▶ **EXTRACTED TEXT**

◇ ◇ ◇ ◇ ◇ ◇ ◇

About librarians, they get a technical degree after 3 years of study. With this degree, they are able to work in libraries. But right now, a lot of students are betting for higher degrees: Bachelor (after 4 years) or Licenciada/o (after 5 years and a final thesis). By the moment, there are not Master or Doctorate degrees here, like in my own country. But the education is solid enough as for working in very good conditions.
The student´s center in the Librarianship School is amazing. People there is terribly active: they organize all kind of seminars and extra-courses, and they are deeply involved in the political life of the University, one of the main focus of independent thought in La Paz. They support other students, they continuously check the work of the teachers, and they have a very well equipped place for developing tasks. It´s a good example for other schools all over the continent (and maybe the world?).
Women are very strong here. I knew that Andean (or Latin American?) societies are specially machist, but I am pleasingly surprised when I found that women are taking a very important role in the ruling of their society, communities and institutions. Even if they may look shy and silent, they are actually very open-minded and desinhibited, and they have a very wide power inside their families and groups. In the new political order being built right now here, women are taking a very big place, and that´s a very good new in a continent where machism has been a “tradition” for centuries. I am not speaking about feminism: I have expressed before in this blog that I consider feminism as radical and awful as machism (actually, I hate machism terribly). It´s about giving everybody the correct role in the social structure, and the same opportunities...
This morning, I sat at the door of a colonial-style church placed in the Old Quarter of the city, and I enjoyed the dawn (orange light dying the snowed Illimani with magical colors... can you imagine it?) while I chatted a little bit with an old woman sat there too, begging for charity. She spoke slowly in aymara. I understood just a part (I am still not very fluent in aymara). But I clearly understood when she spoke about her confidence in a new future. I shared with her my breakfast, and I thought that a whole country is expecting the same thing: a new, clean future.

◇ ◇ ◇ ◇ ◇ ◇ ◇

▶ **EXERCISE OBJECTIVE**
According to the blog post on librarians and women in La Paz, how many years of study does it take to get the technical degree?

▶ **DATASET EXCERPT**
◇ ◇ ◇ ◇ ◇ ◇ ◇

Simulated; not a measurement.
{"formula": "LaCu7O12", "space_group": "Im-3", "property": "surface energy and band edges", "of": {"face": "(2 1 1)", "terminations": ["O, with LaCu (out of LaCu3) at 0.09 Å, O at 0.19 Å, O at 0.51 Å and O at 1.11 Å beneath it as cut", "O, with 2 Cu (out of LaCu3) at 0.60 Å and O at 1.02 Å beneath it as cut"]}, "method": {"name": "r²SCAN on a slab", "program": "dft", "known_error": "We haven't tested such a face's values against measurement."}, "notes": ["The slab was started in the crystal's magnetic order, and no other was tried at the face.", "The surface stress is rough: in our test on one face of a metal, it went from 0.8 to 1.9 N/m with the mesh and the thickness.", "The moments are sizes, for each element's outermost atoms, however deep those lie. Each is within a sphere whose radius is about 0.4 of its atom's shortest bond, so a change in that bond at the face changes the value by that alone.", "The cut isn't flat, but goes round some atoms.", "The cut breaks 15.4 Cu–O (1.85 to 1.96 Å) and 9.2 La–O (2.61 Å) bonds per nm², for the two new faces together.", "The slab's two sides differ, so its energy and stress are their means, and any pair of numbers is in the order of the terminations.", "The slab's atoms weren't shaken in DFT, so any distortion that orders the orbitals at the face may have been missed. In our tests with a U on six faces whose ions have a choice of orbitals, shaking lowered two surface energies, by 12 and 23%.", "The slab is bare and stoichiometric. A learned potential (PET-OMat) chose its cut and starting positions, from which r²SCAN relaxed it, with its middle held. A reconstruction may have been missed.", "The remaining notes are on the crystal's structure and ground state.", "r²SCAN can choose the wrong magnetic order, or give one to a crystal that really has none."], "caution": "Some of these results are doubtful; see the notes after them.", "structure": {"cell": {"a": 7.291}, "sites": [["La", "2a", 0, 0, 0], ["Cu", "6b", 0, 0.5, 0.5], ["Cu", "8c", 0.25, 0.25, 0.25], ["O", "24g", 0, 0.1723, 0.3132]], "relaxed_in": "r²SCAN", "starting_structure": "a calculated one from the Alexandria database", "slab": {"atoms": 160, "thickness_A": 11.9, "surface_cell": {"a": 10.31, "b": 12.63, "gamma": 90.0}}}, "values": {"mean_surface_energy_J_per_m2": 1.39, "ionisation_energy_eV": null, "electron_affinity_eV": null, "work_function_eV": [5.25, 6.41], "mean_tensile_surface_stress_averaged_over_directions_N_per_m": 0.8, "outer_atoms_move_out_from_slab_middle_A": [{"O": -0.06}, {"O": 0.09}], "moment_within_spheres_of_topmost_atoms_μB": [{"Cu": 0.18}, {"Cu": {"least": 0.12, "greatest": 0.59}}], "their_moment_within_spheres_in_the_crystal_μB": [{"Cu": 0.75}, {"Cu": {"least": 0, "greatest": 0.75}}]}, "ground_state": {"method": "r²SCAN", "program": "dft", "energy_above_hull_meV_per_atom": 4, "magnetic_order": "antiferromagnetic"}, "notes_on_the_results": {"notes": ["Those differ slightly, which adds to the error of any difference between the runs, and can by itself fail a check.", "Relaxing forms new Cu–O bonds of 1.96 Å in place of severed ones.", "The slab has next to no gap. That may be because its faces have states of their own or charge passes between them, but also because its d or f electrons have filled other orbitals than in the crystal, so all its values are doubtful.", "A thicker slab gave no result, so no band edges are given, and its other values are from one thin slab alone. A run needed more time or memory than it was given.", "Another cut of this face gives 1.41 J/m², as the mean of its two sides.", "The remaining notes are on the crystal's structure and ground state.", "Without a U, the gap in r²SCAN of a compound with moments on an open d shell can be several times too narrow."]}, "run_times": {"this_property": ["The learned potential PET-OMat, first guess at the structure, which DFT may not use (40 atoms): 13 s on 4 vCPUs (AMD EPYC).", "The learned potential PET-OMat, screening and relaxations of candidate slabs, 5 runs: from 11 s (at most 96 atoms) to 3.3 min (at most 96 atoms, 2 faces) on 16 vCPUs, summing to 11 min.", "r²SCAN single point, 18 runs (spin-polarised): from 36 s (40 atoms, 80 k-points) to 31 min (240 atoms, 9 k-points, cell with vacuum) on 16 vCPUs (AMD EPYC), summing to 2.6 h.", "r²SCAN single point, 8 runs (spin-polarised, cell with vacuum): from 7.1 min (120 atoms, 64 k-points) to 58 min (240 atoms, 30 k-points) on 32 vCPUs, summing to 3.8 h.", "r²SCAN relaxation in a fixed cell, 11 runs (spin-polarised, cell with vacuum): from 3.7 min (80 atoms, 12 k-points, 5 steps) to 19 min (80 atoms, 25 k-points, 9 steps) on 16 vCPUs (AMD EPYC), summing to 2.1 h.", "r²SCAN relaxation in a fixed cell, 4 runs (12 k-points, spin-polarised, cell with vacuum): from 12 min (160 atoms, 5 steps) to 35 min (240 atoms, 8 steps) on 32 vCPUs, summing to 75 min.", "r²SCAN single point with band energies, 2 runs (spin-polarised): 18 s (40 atoms, 54 k-points, bands at 1 k-point) and 17 min (120 atoms, 48 k-points, bands at 14 k-points, cell with vacuum) on 16 vCPUs (AMD EPYC).", "r²SCAN single point with band energies (40 atoms, 3×3×3 k-mesh, bands at 1 k-point, spin-polarised): 22 s on 4 vCPUs (AMD EPYC).", "r²SCAN single point with band energies (120 atoms, 64 k-points, bands at 20 k-points, spin-polarised, cell with vacuum): 23 min on 32 vCPUs (Intel Xeon).", "HSE06 single point with band energies (40 atoms, 3×3×3 k-mesh, bands at 3 k-points, spin-polarised): 80 s on 32 vCPUs (AMD EPYC).", "HSE06 single point (80 atoms, 6 k-points, spin-polarised, cell with vacuum): 46 min on 16 vCPUs (AMD EPYC).", "HSE06 single point, 2 runs (80 atoms, 9 k-points, spin-polarised, cell with vacuum): 11 to 14 min each on 32 vCPUs (AMD EPYC).", "r²SCAN single point, with its SCF unconverged (120 atoms, 16 k-points, spin-polarised, cell with vacuum): 2.1 h on 16 vCPUs (AMD EPYC).", "r²SCAN single point (120 atoms, 16 k-points, spin-polarised, cell with vacuum): 13 h on 32 vCPUs (Intel Xeon).", "r²SCAN single point, out of memory (240 atoms, 30 k-points, spin-polarised, cell with vacuum): 39 s on 16 vCPUs (AMD EPYC).", "Together these used 740 vCPU-hours.", "These runs were for 5 cuts of its faces together."]}}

◇ ◇ ◇ ◇ ◇ ◇ ◇

▶ **WRITTEN RESPONSE**
3 years